The idea of eliminating the post of president, according to Mehr News Agency, MNA, was first suggested in September 2011 by Hamidreza Katouzian, an Iranian MP.

Katouzian had said: "…political experts have been discussing ideas…that since the country is ‘blessed’ with the supervision of the Velayat Faqih [guardianship of the jurist – or the supreme leader], there is no need for a president in this country."

He had also maintained that such a system would be more effective because executive officials would answer directly to parliament. He had suggested that a prime minister could be elected by parliament to be the top executive official.

Now, comments made by Amol’s MP, Yousefian Molla have highlighted the possibility of amending the Islamic Republic Constitution and bringing in a parliamentary government system.

“If parliament wants to keep interaction with the government, it should do it with a lot of connivance. Currently, parliament observes many [unacceptable] things but, for the sake of interaction with the government, keeps mum”, Yousefian Molla asserted.

Based on the current system of government in Iran and its related rules and regulations, “the parliament’s right for an overall supervision” Yousefian Molla insists, “cannot be implemented. Implementing that right means confronting the government”.

Nevertheless, Yousefian Molla concludes, “If the government is formed inside the parliament, there would be no confrontation and if there were any shortcomings, MPs can easily raise their concerns”.

Meanwhile, Yousefian Molla insisted that his colleagues have not yet reached a final decision on the topic.

“The legislators are still undecided as to whether send a letter directly to the Supreme Leader or wait for him to deliver the idea to the president”.

Moreover, according to Yousefian Molla, changing the constitution should take place when a president is serving his second term. Thus, it would not be interpreted as a plot to overthrow the president.

Morteza Kazemian, a political analyst living in Paris, told Radio Farda that Khamenei’s original comment took place during Mahmoud Ahmadinejad’s presidency, at a time of strained relations between him and Khamenei.

But he also said that tensions between presidents and the supreme leader were not related only to Ahmadinejad and have always been present. A proposal to eliminate the post of a directly elected president, will also eliminate the inherent duality of having an executive with popular mandate and a supreme leader, claiming religious legitimacy.

In the first eleven years of the Islamic Republic, the top executive position was held by the prime minister.

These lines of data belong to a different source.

Simulation summary

compound, symmetry, case, functional, remark, result
YReNi4, F-43m, -, rMS-RPBEl, -, mean density of states in a window of roughly ±0.2 eV centred on EF 1.011 states/eV per atom; degree of spin polarisation around EF -30.47 %; maximum spin magnetic moment on a single atom 1.611 μ_B
Rb2TlAuH6, Fm-3m, -, DFT-LDA, -, mean density of states in a window of roughly ±0.2 eV centred on EF 0.181 states/eV per atom
LaRhZn, P-62m, -, optB86b-vdW, -, mean density of states in a window of roughly ±0.2 eV centred on EF 0.509 states/eV per atom
CaNiSn, P4/nmm, -, DFT-LDA, -, mean density of states in a window of roughly ±0.2 eV centred on EF 0.701 states/eV per atom
Co5AlCu, I4mm, +0.8% biaxial strain in the (001) plane, r2SCAN meta-GGA, -, mean density of states in a window of roughly ±0.2 eV centred on EF 0.599 states/eV per atom; degree of spin polarisation around EF -54.57 %; maximum spin magnetic moment on a single atom 1.915 μ_B
ScPo, P6_3/mmc, -, DFT (PBEsol), -, mean density of states in a window of roughly ±0.2 eV centred on EF 0.932 states/eV per atom
NbRu2Al3, P4/mmm, -, WC, -, mean density of states in a window of roughly ±0.2 eV centred on EF 0.741 states/eV per atom
Pd7PbAs2, I4/mmm, -, DFT-LDA, doubtful, mean density of states in a window of roughly ±0.2 eV centred on EF 0.426 states/eV per atom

formula; space group; method; mean atomic volume [Å³/atom]
Nd₆TcO₁₂; R3̄; r²SCAN; 15.1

tetragonal CsPbSn in I-4, #82 was studied in hybrid DFT (HSE06), where its calculated minimum direct band gap equals 0.87 eV.

rhombohedral LaPt₅Sb in R-3m, #166 was studied in DFT (r2SCAN), where its D_calc equals 15.59 g/cm3, its E_hull (compound itself excluded from the hull) equals 34 meV atom⁻¹, its cohesive energy per atom equals 5.75 eV atom⁻¹ and its DOS at the Fermi level equals 0.38 per eV per atom.

Within DFT (r2SCAN), O1-CoO₂ in P-3m1, #164 is found to have a max. atomic moment of 0.87 μB, a saturation magnetization of 0.00 T and an E(lowest non-FM order) − E(FM) of -31 meV per magnetic atom.

rhombohedral BiGaF₆ in R-3, #148 was studied in hybrid DFT (HSE06), where its calculated E_g equals 6.74 eV.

Calculated properties

cubic aluminum arsenide, aluminum-site copper (Cu_{Al}) | DD-RSH-CAM | shortest Cu–As bond length, q = -1: 2.44 angstrom | off-center displacement of Cu (charge state -1): 0.00 angstrom | shortest Cu–As bond length, q = -2: 2.40 angstrom | off-center displacement of Cu (charge state -2): 0.01 angstrom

Simulation summary

## Sr2WO4 (I4/mmm), +2% biaxial strain in the (100) plane
DFT (r2SCAN) results
density of states within about 0.2 eV of the Fermi level: 0.300 states/eV per atom
energy relative to the unstrained cell: 7.446 meV/atom
mean in-plane stress, positive in tension: 4.234 GPa

## Pb2SnZnTe4 (P4/mmm)
mBEEF results
density of states within about 0.2 eV of the Fermi level: 0.162 states/eV per atom

## CsCl-type MgLa
optB88-vdW results
density of states within about 0.2 eV of the Fermi level: 0.975 states/eV per atom
mean Fermi velocity: 3.779 10⁵ m/s
shear modulus (Hill average): 20.35 GPa

## Hf2CSe (P63/mmc), +2.4% biaxial strain in the (0001) plane, other dimensions held
rev-vdW-DF2 results
density of states within about 0.2 eV of the Fermi level: 0.190 states/eV per atom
Simulation summary

At the r2SCAN level, FeRu4ZnGa2 in P4/mmm shows a formation energy of -0.18 eV per atom.
At the r2SCAN level, MnFe₂Rh₃ in P4/mmm shows an electrons per atom (filled shells, Mn 3d) of 5.5, a band centre from the Fermi level (filled shells, Mn 3d) of -2.64 eV, an electrons per atom (filled shells, Fe 3d) of 6.4, a band centre from the Fermi level (filled shells, Fe 3d) of -4.14 eV, an electrons per atom (filled shells, Rh 4d) of 8.4 and a band centre from the Fermi level (filled shells, Rh 4d) of -2.99 eV.
According to HSE06, ZnTi₅N₆ in C2/m has a calculated band gap of 0.00 eV.
According to r2SCAN, C49 hafnium disilicide has a states at the Fermi level of 0.21 per eV per atom.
First-principles data

When PbIn$_2$S$_4$ (space group Pnma) is calculated with r²SCAN, the rms atomic displacement of lead per Cartesian direction at 298 K is 0.138 Å, the rms atomic displacement of indium per Cartesian direction at 298 K is 0.103 Å and the rms atomic displacement of sulfur per Cartesian direction at 298 K is 0.099 Å.
When Zr$_3$Cu$_4$Si$_6$ (space group I4/mmm) is calculated with r²SCAN, the rms atomic displacement of zirconium per Cartesian direction at 298 K is 0.060 Å, the rms atomic displacement of copper per Cartesian direction at 298 K is 0.075 Å and the rms atomic displacement of silicon per Cartesian direction at 298 K is 0.071 Å.
We ran r²SCAN on La$_4$MgSi$_3$O$_{13}$ (space group P6$_3$) and found that its rms atomic displacement of lanthanum per Cartesian direction at 298 K is 0.071 Å, its rms atomic displacement of magnesium per Cartesian direction at 298 K is 0.089 Å, its rms atomic displacement of silicon per Cartesian direction at 298 K is 0.067 Å and its rms atomic displacement of oxygen per Cartesian direction at 298 K is 0.092 Å.
When PtCrSbO$_6$ (space group P4$_2$nm) is calculated with r²SCAN+U, the rms atomic displacement of platinum per Cartesian direction at 298 K is 0.044 Å, the rms atomic displacement of chromium per Cartesian direction at 298 K is 0.052 Å, the rms atomic displacement of antimony per Cartesian direction at 298 K is 0.048 Å and the rms atomic displacement of oxygen per Cartesian direction at 298 K is 0.073 Å.
When Mg2MnCr3S8 (space group R-3m) is calculated with r²SCAN, the rms atomic displacement of magnesium per Cartesian direction at 298 K is 0.097 Å, the rms atomic displacement of manganese per Cartesian direction at 298 K is 0.089 Å, the rms atomic displacement of chromium per Cartesian direction at 298 K is 0.083 Å and the rms atomic displacement of sulfur per Cartesian direction at 298 K is 0.094 Å.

Within AM05, C$_{2}$Cr$_{2}$Nb in #166 is found to have a density of states within about 0.2 eV of the Fermi level of 0.921 states/eV per atom.
As$_{3}$P$_{5}$Tc$_{2}$ in #1 (fixed Mn$_{2}$As$_{3}$P$_{5}$ cell) was studied in PET-OMat-S (machine-learned potential), where its lowest optical phonon at the zone centre (negative if imaginary) equals 103.6 cm⁻¹.
Within r2SCAN, FeHfNiSi$_{2}$ in #119 (ε_[001] = -2.4%, uniaxial) is found to have a volume of 13 Å³/atom.
Within PET-OMAD-S (machine-learned potential), Cd$_{3}$Se$_{2}$Te$_{3}$Zn$_{2}$ in #160 is found to have an elastic constant C44 of 15.49 GPa, a Poisson's ratio (Hill average) of 0.339, a longitudinal speed of sound in a polycrystal of 3.484 km/s, a transverse speed of sound in a polycrystal of 1.719 km/s and an elastic Debye temperature of 186.4 K.
Within r2SCAN, Mg3Ni4Pd2Sb3 in Imm2 is found to have a mean distance from Ni to its 8 nearest neighbours of 2.699 Å.
Within PET-OMat-S (machine-learned potential), AlFe$_{2}$Mn$_{2}$ in #166 is found to have a lowest optical phonon at the zone centre (negative if imaginary) of 208.4 cm⁻¹.
GeMg$_{2}$O$_{4}$ in #74 (fixed Mg$_{2}$SiO$_{4}$ cell) was studied in PBEsol (remark: without LO-TO splitting), where its highest zone-center phonon frequency equals 828 cm-1. In experiments on unstrained GeMg2O4 (Fd-3m), the highest zone-centre phonon is 777 cm⁻¹ (powder, Raman).
HfLa$_{2}$MgO$_{6}$ in #12 was studied in r²SCAN+D3(BJ)-ATM (remark: doubtful), where its hole mass (harmonic mean over directions) equals 1.106 m_e.
NiAuBi2 in P-3m1 was studied in PET-OMat-S (machine-learned potential), where its formation energy equals -0.1 eV/atom.
TiCu2Ga in Fm-3m was studied in WC, where its density of states within about 0.2 eV of the Fermi level equals 0.417 states/eV per atom and its mean Fermi velocity equals 5.003 10⁵ m/s.
Within r2SCAN, CN$_{3}$Ti$_{4}$ in #47 (fixed Hf$_{4}$CN$_{3}$ cell) is found to have a computed band gap of 0.0 eV.
AsBaSbSrZn in #6 was studied in MACE-MPA-0 (machine-learned potential), where its volume equals 34 Å³/atom.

Simulation summary

Compound; Space group; System; Method; Remark; Result; experiment
Sn3Si5; Cmm2; -; PBEsol; -; lowest zone-center optical phonon frequency (negative if imaginary) 52.76 1/cm; -
cubic Mg4N; Pm-3m; -; revPBE; -; lowest zone-center optical phonon frequency (negative if imaginary) 214.2 1/cm; -
fluorite MgF2; -; -; PBE; -; "lowest zone-center optical phonon frequency (negative if imaginary) 234.4 1/cm; average electronic part of the relative permittivity 2.097"; MgF2 (rutile, P42/mnm): electronic permittivity = 1.9
trigonal Zn6Te5S; P31m; -; Stillinger-Weber (force field); -; lowest zone-center optical phonon frequency (negative if imaginary) 65.54 1/cm; -
GeZr3O8; C222; on the lattice of HfZr3O8; MACE-MPA-0+D3(BJ) (machine-learned potential); -; lowest zone-center optical phonon frequency (negative if imaginary) 101.8 1/cm; -
orthorhombic CdZn5Te6; C222; -; LDA; -; lowest zone-center optical phonon frequency (negative if imaginary) 21.33 1/cm; -
trigonal ZrSe2; P-3m1; -; LDA; -; lowest zone-center optical phonon frequency (negative if imaginary) 121.4 1/cm; -
hexagonal Ta2AsP; P-6m2; uniaxial [11-20] strain of +1%; PBEsol; -; lowest zone-center optical phonon frequency (negative if imaginary) 153.7 1/cm; -
trigonal Ga6NP3Sb2; P3m1; -; MACE-MPA-0 (machine-learned potential); -; lowest zone-center optical phonon frequency (negative if imaginary) 32.10 1/cm; -
hexagonal Li8SnO6; P63cm; -; MACE-MPA-0+D3(BJ) (machine-learned potential); -; lowest zone-center optical phonon frequency (negative if imaginary) 94.91 1/cm; -
rhombohedral ZnSnN2; R-3m; -; PET-OMat-S (machine-learned potential); -; lowest zone-center optical phonon frequency (negative if imaginary) 47.12 1/cm; -
tetragonal Mg4As2Se; P4/mmm; -; MACE-MPA-0 (machine-learned potential); -; lowest zone-center optical phonon frequency (negative if imaginary) 32.47 1/cm; -
HfNbO4; P21212; -; PET-OMat-S (machine-learned potential); -; lowest zone-center optical phonon frequency (negative if imaginary) 97.12 1/cm; -
trigonal CaMg2N2; P-3m1; -; PBEsol; -; lowest zone-center optical phonon frequency (negative if imaginary) 184.4 1/cm; -
GaSe; C2/m; -; LDA; doubtful: it relaxed to a cell whose proportions differ from the given one's by over 8%; lowest zone-center optical phonon frequency (negative if imaginary) 94.85 1/cm; -
trigonal Ga6P5As; P3m1; shear strain of +6.75% between the [0001] and [1-100] directions; PBEsol; -; lowest zone-center optical phonon frequency (negative if imaginary) 43.57 1/cm; -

Computed values

crystal, symmetry, theory, calculated minimum direct band gap [eV], calculated energy gap including spin-orbit interaction [eV], calculated minimum vertical band gap in the presence of SOC [eV]
Pb₃Y₂Sn₃S₁₂, Pmc2₁, HSE06, 1.42, 1.35, 1.38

crystal, space group, case, method, computed smallest direct gap [eV], observed
ordered Ga0.75Al0.25As, "Cm, monoclinic", "(010) surface plane, 8.1 Å film", DFT (PBE), 1.543, "Ga0.75Al0.25As (alloy, F-43m): band gap = 1.81 eV (film, 300 K, direct, reflectivity)"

Simulation summary

Compound  Space group  System  Functional  Remark  Computed band gap [eV]  experiment
rhombohedral KTlBa2Br6  R3, No. 146  -  HSE06 hybrid DFT  -  5.24  -
rhombohedral WPd4  R-3m, No. 166  -  DFT-LDA  -  0.00  -
triclinic Mg2Sb2O7  P-1, No. 2  -  HSE06 hybrid DFT  -  3.57  -
cubic Mo4Cr3WMn4Mg4  P-43m, No. 215  -  r2SCAN meta-GGA  doubtful  0.00  -
tetragonal CaCu2Sn2  P4/nmm, No. 129  -  HSEsol+SOC  -  0.00  -
rhombohedral SrSnO3 (strontium stannate)  R-3, No. 148  -  HSE06 hybrid DFT  -  4.54  SrSnO3 (Pnma): band gap 4.1 eV
8H-zinc sulfide  P63mc, No. 186  under biaxial strain of +2.4% in the (11-20) plane  GGA-PBEsol  -  1.81  unstrained ZnS (8H, P63mc): band gap 3.83 eV
monoclinic Pd7Al3  C2/m, No. 12  under biaxial strain of -2.4% in the (010) plane  r2SCAN meta-GGA  -  0.00  -
monoclinic ordered In0.125Ga0.625Al0.25As  C2, No. 5  pressurized to 4.5 GPa  HSE06 hybrid DFT  -  1.75  -
TaNb4MoC3  Cm  -  HSE06 hybrid DFT  -  0.00  -
CoPdNi2Si4  Pm  -1.5% biaxial strain in the (001) plane  HSE06 hybrid DFT  -  0.00  -
rhombohedral PtWS4  R-3m, No. 166  -  rev-vdW-DF2  -  0.00  -
delafossite copper aluminum oxide  R-3m, No. 166  +3% axial strain along [1-100] at fixed cross-section  GGA-PBEsol  -  1.85  -
tetragonal BaIn4GeSi2  P4/mmm, No. 123  -  HSEsol  -  0.00  -
COSe  R3m  -  HSE06+D3  -  5.30  -
trigonal RbFeGaF6  P312, No. 149  +3.6% shear deformation between [0001] and [1-100]  HSE06 hybrid DFT  doubtful: the cells may differ in a second way, such as a distortion that only some of them made, so their differences needn't come from the stated change  3.56  -
wurtzite-derived zinc silicon nitride  -  +1.5% shear deformation between [001] and [100]  HSEsol  -  4.76  -
rhombohedral Ca4Zn2Al  R-3m, No. 166  -  HSE06 hybrid DFT  -  0.00  -
tetragonal ZrNbMo2Cr4C4  I4mm, No. 107  -  r2SCAN meta-GGA  -  0.00  -
orthorhombic Bi2TeO6  Cmce, No. 64  under biaxial strain of -2% in the (100) plane  r2SCAN50  -  5.84  -
orthorhombic Cu2ZnGaTe4  Ama2, No. 40  -  r2SCAN+SOC  -  0.00  -
tetragonal ordered Ga0.2Al0.8P  I-4m2, No. 119  -  SCAN  -  1.89  -
tetragonal MgCu2I4  I-42m, No. 121  -  DFT-LDA  -  1.98  -
rhombohedral ordered Hf0.75Zr0.25Se2  R-3m, No. 166  -  HSE06+D3(BJ)  -  0.99  -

In 1990 the Islamic republic’s constitution was amended to eliminate the prime minister's position and place the president at the top of the executive branch.

The last Islamic Republic Prime Minister, Mir Hossein Mousavi, (1981 to 1989) came out after twenty years of silence as a reformist candidate for the 2009 presidential election, challenging the incumbent, Mahmoud Ahmadinejad.

In suspicious circumstances Ahmadinejad was announced as the winner. Mousavi and millions of people protested and cried foul. This led to the creation of the Green Movement that kept Iran restless for months.

Mousavi was detained in February 2011 and has since been under house arrest.